By Jane Wardell and Matt Siegel
SYDNEY (Reuters) - The Group of 20 advanced and emerging countries has not enacted the policies needed to reach its growth targets, Australian Prime Minister Tony Abbott said on Thursday, casting fresh doubt on the ambitious roadmap laid out by the group earlier this year.
Abbott told a meeting of the Business 20 leaders in Sydney on Thursday that member countries would fall short by as much as half of their goal of raising collective GDP by an additional 2 percent over five years if they did not take stronger measures.
Abbott said the growth strategies of individual countries are taking shape following that pledge from G20 Finance Ministers at a meeting in Sydney in February.
"They contain several hundred proposed measures - but quantity does not always mean quality," he said at the opening of the B20 summit.
Australian Treasurer Joe Hockey has previously chided the group for its progress in meeting economic growth targets set by the Group, calling it "unacceptable" that only "one-tenth" of the necessary work had been achieved by April of this year.
G20 members represent around 80 percent of global gross domestic product, more than 75 percent of global trade, and two-thirds of the world’s population.
Australia, which has the rotating chair of the G20 this year, is hoping a tight focus for the cumbersome grouping will refute criticisms of lots of talk and little action. It is expected to focus on measures such as boosting infrastructure spending and fiscal discipline to achieve the growth target.
Abbott said G20 leaders will produce a short, three-page communique in "plain language" when they meet in Brisbane in November.
"Australia's task is to keep the G20 totally focused on economic growth and to resist the temptation to deal with every ill that the world may face," Abbott said.
Australian Trade Minister Andrew Robb said a meeting on Saturday in Sydney of the G20 Trade Ministers would be used to pressure countries that are dragging their heels in identifying necessary reforms along those lines.
"It could be embarrassing in front of all the other members if their package doesn't come up to scratch," he told Reuters on Thursday.

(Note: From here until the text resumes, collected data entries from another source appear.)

Computed values

When Au2 Ga2 Sn1 (P3m1) is calculated with MACE-MPA-0 (machine-learned potential), the formation energy is -0.07 eV/atom.

When Cu1 Ni1 Ru1 (Imm2) (uniaxially strained by +1.6% along [010]) is calculated with PBEsol, the volume is 11.9 Å³/atom.

When Mn3SeO8 (P2) is calculated with r2SCAN (remark: not the ground state; doubtful: the average over energy may be far from the value at the Fermi level itself, and can even change the other way), the density of states within about 0.4 eV of the Fermi level is 0.110 states/eV per atom.

We ran PBEsol on Mg1 Nb1 Ni2 (Fm-3m) and found that its formation energy is -0.13 eV/atom.

When Cr1 Mo1 V8 (C2/m) is calculated with HISS, the density of states within about 0.2 eV of the Fermi level is 1.011 states/eV per atom.

We ran rev-vdW-DF2 on Zr2HfS2Se4 (P3m1) (+1.5% biaxial strain in the (0001) plane, other dimensions held) and found that its median energy of the optical transitions is 2.671 eV, its energy relative to the unstrained cell is 4.575 meV/atom and its mean in-plane stress, positive in tension is 2.058 GPa.

We ran HSE06 on V5RuGe2 (P-4m2) (-1.6% uniaxial strain along [100]) and found that its density of states within about 0.2 eV of the Fermi level is 0.377 states/eV per atom, its energy relative to the unstrained cell is 3.708 meV/atom and its uniaxial stress, positive in tension is -5.894 GPa.

We ran LDA on Bi1 O6 Sb1 Sr2 (C2/m) and found that its calculated smallest direct gap is 2.647 eV.

We ran r²SCAN+rVV10 on ordered WSe0.25Te1.75 (Pm) (uniaxially strained by +1.6% along [100]) and found that its lattice constant a is 6.182 Å, its lattice constant b is 3.504 Å, its lattice constant c is 14.12 Å, its density is 9.273 g/cm³, its mean distance to the nearest neighbour is 2.682 Å and its shortest distance from Te to its first shell of neighbours is 2.719 Å.

When As1 Ca4 Cl1 S2 (I4/mmm) is calculated with PET-OMAD-S (machine-learned potential), the shear modulus (Hill average) is 33.12 GPa, the Young's modulus (Hill average) is 81.73 GPa, the elastic constant C11 is 122.0 GPa, the elastic constant C12 is 20.25 GPa, the elastic constant C13 is 19.92 GPa and the elastic constant C33 is 98.84 GPa.

We ran MACE-MPA-0 (machine-learned potential) on Sr2LuSbO6 (C2/m) and found that its volume is 14.0 Å³/atom.

We ran r2SCAN on As1 Nb6 Sn2 (P-62m) (at the lattice parameters of Hf6Sn2As) and found that its density of states within about 0.2 eV of the Fermi level is 0.846 states/eV per atom.

We ran r2SCAN on Ga6 Ta5 (Cmmm) and found that its density of states within about 0.4 eV of the Fermi level is 0.405 states/eV per atom.

We ran WC on Mo1 Nb1 (C2/m) and found that its density of states within about 0.2 eV of the Fermi level is 0.648 states/eV per atom.

We ran PBEsol on LaGaN2 (P3121) (-3.6% uniaxial strain along [0001]) and found that its energy relative to the unstrained cell is 10.65 meV/atom and its uniaxial stress, positive in tension is -6.422 GPa.

When Cr1 Cs1 H6 Mg1 Rb1 (P3m1) (in the ferromagnetic phase) is calculated with r²SCAN+rVV10, the formation energy is -0.27 eV/atom.

We ran PBE on B2 C2 Mn11 V1 (Amm2) and found that its largest spin moment on one atom is 1.820 μB.

We ran PET-OMat-S (machine-learned potential) on TaCuTe2 (P21/m) and found that its bulk modulus is 70 GPa.

When Ca2 Cs1 Rb1 Sb2 (P4mm) is calculated with PET-OMat-S (machine-learned potential), the shear modulus (Hill average) is 8.85 GPa, the Young's modulus (Hill average) is 22.64 GPa, the elastic constant C11 is 34.47 GPa, the elastic constant C12 is 5.47 GPa, the elastic constant C13 is 11.92 GPa and the elastic constant C33 is 26.53 GPa.

We ran TM on 1T-NbSe2 (P-3m1) (+1.5% shear strain between [0001] and [11-20]) and found that its calculated band gap is 0.00 eV. In the lab, unstrained NbSe2 (2H, P63/mmc) shows a band gap of 0 eV (a metal, no gap).

We ran PBEsol on HgF2 (mercury(II) fluoride) (P4_2/mnm) and found that its mean electron effective mass is 0.39 m_e.

When a sheet of ScGeBiTe4 (+1% biaxial strain in its plane) is calculated with GLLB-SC, the hole mass (harmonic mean over directions) is 0.549 m_e.

When Pd1 Pt2 Se6 (P-31m) (+1.5% [11-20]/[1-100] shear strain) is calculated with r²SCAN+D3(BJ), the mean distance to the nearest neighbour is 2.509 Å, the shortest distance from Pt to its first shell of neighbours is 2.506 Å and the longest distance from Pt to its first shell of neighbours is 2.516 Å.

When MoPt2 (Immm) (+2% biaxial strain in the (010) plane, other dimensions held) is calculated with HSE06, the calculated band gap is 0.00 eV.

When Co3 Ir1 Mo4 (Pmm2) is calculated with PBEsol, the density of states within about 0.2 eV of the Fermi level is 0.921 states/eV per atom.

When Mn2SnPb3 (Fmm2) (-1.2% biaxial strain in the (001) plane) is calculated with PBEsol, the net magnetic moment is 0.95 μB/atom.

When Hf2 Nb1 S8 Zr1 (P3m1) (under an applied pressure of 2 GPa) is calculated with HSE06+D3(BJ), the density of states within about 0.4 eV of the Fermi level is 0.158 states/eV per atom.

When Au1 Pd3 Y2 (P4mm) is calculated with HSE06, the bulk modulus is 103 GPa.

When Au3 In3 Ni4 (P2/m) is calculated with BLYP, the formation energy is 0.05 eV/atom.

We ran HSE06+D3(BJ) on Hf1 Pt1 Sn1 Te6 (P3m1) (under an applied pressure of 3 GPa) and found that its density of states within about 0.2 eV of the Fermi level is 0.230 states/eV per atom.

We ran MACE-MPA-0 (machine-learned potential) on Al7 Ni3 Pt2 Rh2 (P4/mmm) and found that its elastic constant C44 is 98.43 GPa, its Poisson's ratio (Hill average) is 0.358, its longitudinal speed of sound in a polycrystal is 5.535 km/s, its transverse speed of sound in a polycrystal is 2.604 km/s and its elastic Debye temperature is 369.3 K.

We ran PET-OMAD-S (machine-learned potential) on Al2 Mg3 Se6 (R3) and found that its bulk modulus is 32 GPa.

Robb warned that a resolution this year on the Trans-Pacific Partnership (TPP) that would boost growth towards the 2 percent target was unlikely, making progress via the G20 ministerial forums all the more vital.
AT THE LIMITS
The B20, set up in 2010 to give policy recommendations on behalf of the international business community to the G20, says addressing a $57 trillion shortfall in global infrastructure through to 2030 will be crucial in meeting this goal.
"We firmly believe 2 percent is achievable," Elmer Funke Kupper, ASX Ltd chief executive, told reporters after meeting with fellow B20 members.
But the group has criticized cumbersome global rules and long delays to approval processes that make it hard for large pension funds and insurance companies to invest in major infrastructure projects.
Abbott is supportive of the infrastructure goal, saying Australia is leading by example, investing A$50 billion ($46.8 billion) in a rolling 15-year list of infrastructure priorities.
But he is also stressing fiscal discipline. His Conservative-led Coalition government delivered a tough budget earlier this year and is scrapping controversial taxes on carbon and mining as it tackles what is says are unsustainable deficits due to total A$60 billion over the next four years.
"We really are at the limits of what macro measures can do to drive growth," Abbott said. "We need to manage the exit from unconventional monetary policy and to restore government's fiscal position to sustainability."
Abbott was also receptive to lobbying by the G20 to reduce financial regulation, which Australia and New Zealand Banking Group CEO Michael Smith said on Wednesday was deterring infrastructure investment and limiting the provision of trade finance.
"We need to unshackle business by reducing regulation and by accepting that some risk is unavoidable," Abbott said.